PM Sogavare of Solomon Islands, left, receives a gift from PM Bainimarama of Fiji, symbolising his acceptance of the PIDF Chairmanship.
PM Sogavare of Solomon Islands, left, receives a gift from PM Bainimarama of Fiji, symbolising his acceptance of the PIDF Chairmanship.

The new Chair of the Pacific Islands Development Forum (PIDF), Prime Minister Hon Manasseh Sogavare of Solomon Islands has highlighted the need for the organisation to start discussions on a new partnership with the European Union for the post-Cotonou era.

When accepting the chairmanship of the PIDF yesterday from the Fiji Prime Minister Hon Frank Bainimarama, Prime Minister Sogavare said there are two key issues that he felt deserved the attention of the PIDF and engaging in its discussion through this platform.

He said the issues are the need to begin consultations on the type of agreement to succeed the Cotonou Agreement when it concludes in 2020 and resettlement of Pacific Islands’ people as a result of sea-level rise.

The Cotonou Agreement is a treaty between the EU and the African, Caribbean and Pacific (ACP) Group of States. It is the most comprehensive partnership agreement between developing countries and the EU. It has been the framework for EU’s relationship with the 79 ACP Member States.

“We know that one key partnership agreement with a key partner in the region will come to end in 2020. By this, I mean the EU-ACP Development Cooperation Agreement, which is commonly known as the Cotonou Agreement.

“Whilst we do have historical ties with the EU, the recent referendum in England (Brexit) may perhaps be the canary in the coal mine that infers that such historical relationships cannot be the sole rationale for such partnerships.

“We need to take the initiative to begin discussion on the platform of the PIDF and determine the type of partnership we wish to foster with EU upon the conclusion of the Cotonou Agreement.”

The new PIDF Chair added that, “I would like to see the PIDF provide leadership in the consultations as we engage ourselves in the mainstream of climate change mitigation and adaptation.”

On the issue of resettlement of Pacific Islands people affected by sea-level rise, the PIDF Chair said, “This issue cannot be dealt with solely at the programme level within the many regional bodies that are present with us today.

“Neither can it be reworked by our respective national agencies. In my view, the issue of the adverse effects of climate change needs political will and concerted leadership.

“The PIDF is uniquely placed to offer this space political and concerted leadership. The nexus between political commitment, concerted leadership technical know-how and innovative solution is present within the PIDF.

“This mix can be blended and brought together to deal with this pressing issue of climate change.”

The PIDF Chair further added that he had observed that development partners, particularly UNESCAP (United Nations Economic and Social for Asia and the Pacific) and the EU have made genuine progress on the issue of climate change and the PIDF must ride on the bandwagon of their partnership in this strategic approach.

“We need to be strategic and give political impetus to climate change and post-Cotonou discussions.
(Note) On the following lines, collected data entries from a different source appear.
Neural-network predictions for materials that may not exist:

With ML-r2SCAN+rVV10 with HSE06 band edges, we obtain for the triclinic In4Sn3O12(01-1)/hexagonal Li3As(10-11) heterojunction a valence-band offset (In4Sn3O12 minus Li3As) of -2.95 eV.
With ML-r2SCAN+rVV10 with HSE06 band edges, we obtain for the triclinic CaGe2O5(010)/tetragonal AgLaOS(001) heterojunction a valence-band offset (CaGe2O5 minus AgLaOS) of -3.41 eV.
Calculations on I4/mmm Bi2O2Se(112) on Amm2 BaTiO3(010) with ML-r2SCAN+rVV10 with HSE06 band edges yield a valence-band offset (Bi2O2Se minus BaTiO3) of 1.72 eV.
With ML-r2SCAN+rVV10 with HSE06 band edges, we obtain for Fd-3m C(100) on I41/amd TiO2(101) a valence-band offset (C minus TiO2) of 2.27 eV.
Calculations on the tetragonal KAlF4(001)/monoclinic Nb2O5(111) heterojunction with ML-r2SCAN+rVV10 with HSE06 band edges yield a valence-band offset (KAlF4 minus Nb2O5) of -0.49 eV.
With ML-r2SCAN+rVV10 with HSE06 band edges, we obtain for the rhombohedral KDyS2(10-14)/rhombohedral RbTmS2(10-14) heterojunction (remark: 4f levels left out) a valence-band offset (KDyS2 minus RbTmS2) of -0.07 eV.
Calculations on the cubic NaBr(100)/tetragonal PrOBr(001) heterojunction with ML-r2SCAN+rVV10 with HSE06 band edges (remark: 4f levels left out) yield a valence-band offset (NaBr minus PrOBr) of 0.60 eV.
Calculations on the rhombohedral NdAlO3(11-20)/cubic Ge(100) heterojunction with ML-r2SCAN+rVV10 with HSE06 band edges (remark: 4f levels left out) yield a valence-band offset (NdAlO3 minus Ge) of -4.17 eV.
With ML-r2SCAN+rVV10 with HSE06 band edges, we obtain for the tetragonal SnO2(100)/cubic ZnGa2O4(111) heterojunction a valence-band offset (SnO2 minus ZnGa2O4) of -1.92 eV.
Calculations on C2/c Y2SiO5(10-1) on Aem2 Bi2TeO5(100) with ML-r2SCAN+rVV10 with HSE06 band edges yield a valence-band offset (Y2SiO5 minus Bi2TeO5) of -1.07 eV.
With ML-r2SCAN+rVV10 with HSE06 band edges, we obtain for the cubic PbSe(100)/tetragonal HgI2(001) heterojunction a valence-band offset (PbSe minus HgI2) of 1.77 eV.
With ML-r2SCAN+rVV10 with HSE06 band edges, we obtain for Fm-3m Mg2Si(111) on F-43m BeS(110) a valence-band offset (Mg2Si minus BeS) of 3.05 eV.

“I am convinced that if we can come together as a region to address the resettlement of our peoples, we will show the world that we are part of the global solution and not merely victims of the inactions of developed countries.

“Let us build on our Suva Declaration on Climate Change and consider how we might improve on mechanisms and linkages that will reduce the risks that we are facing now and beyond.

“As your new Chair for PIDF, I am confident that our actions and decisions will result in a stronger and more effective Pacific Islands Development Forum.”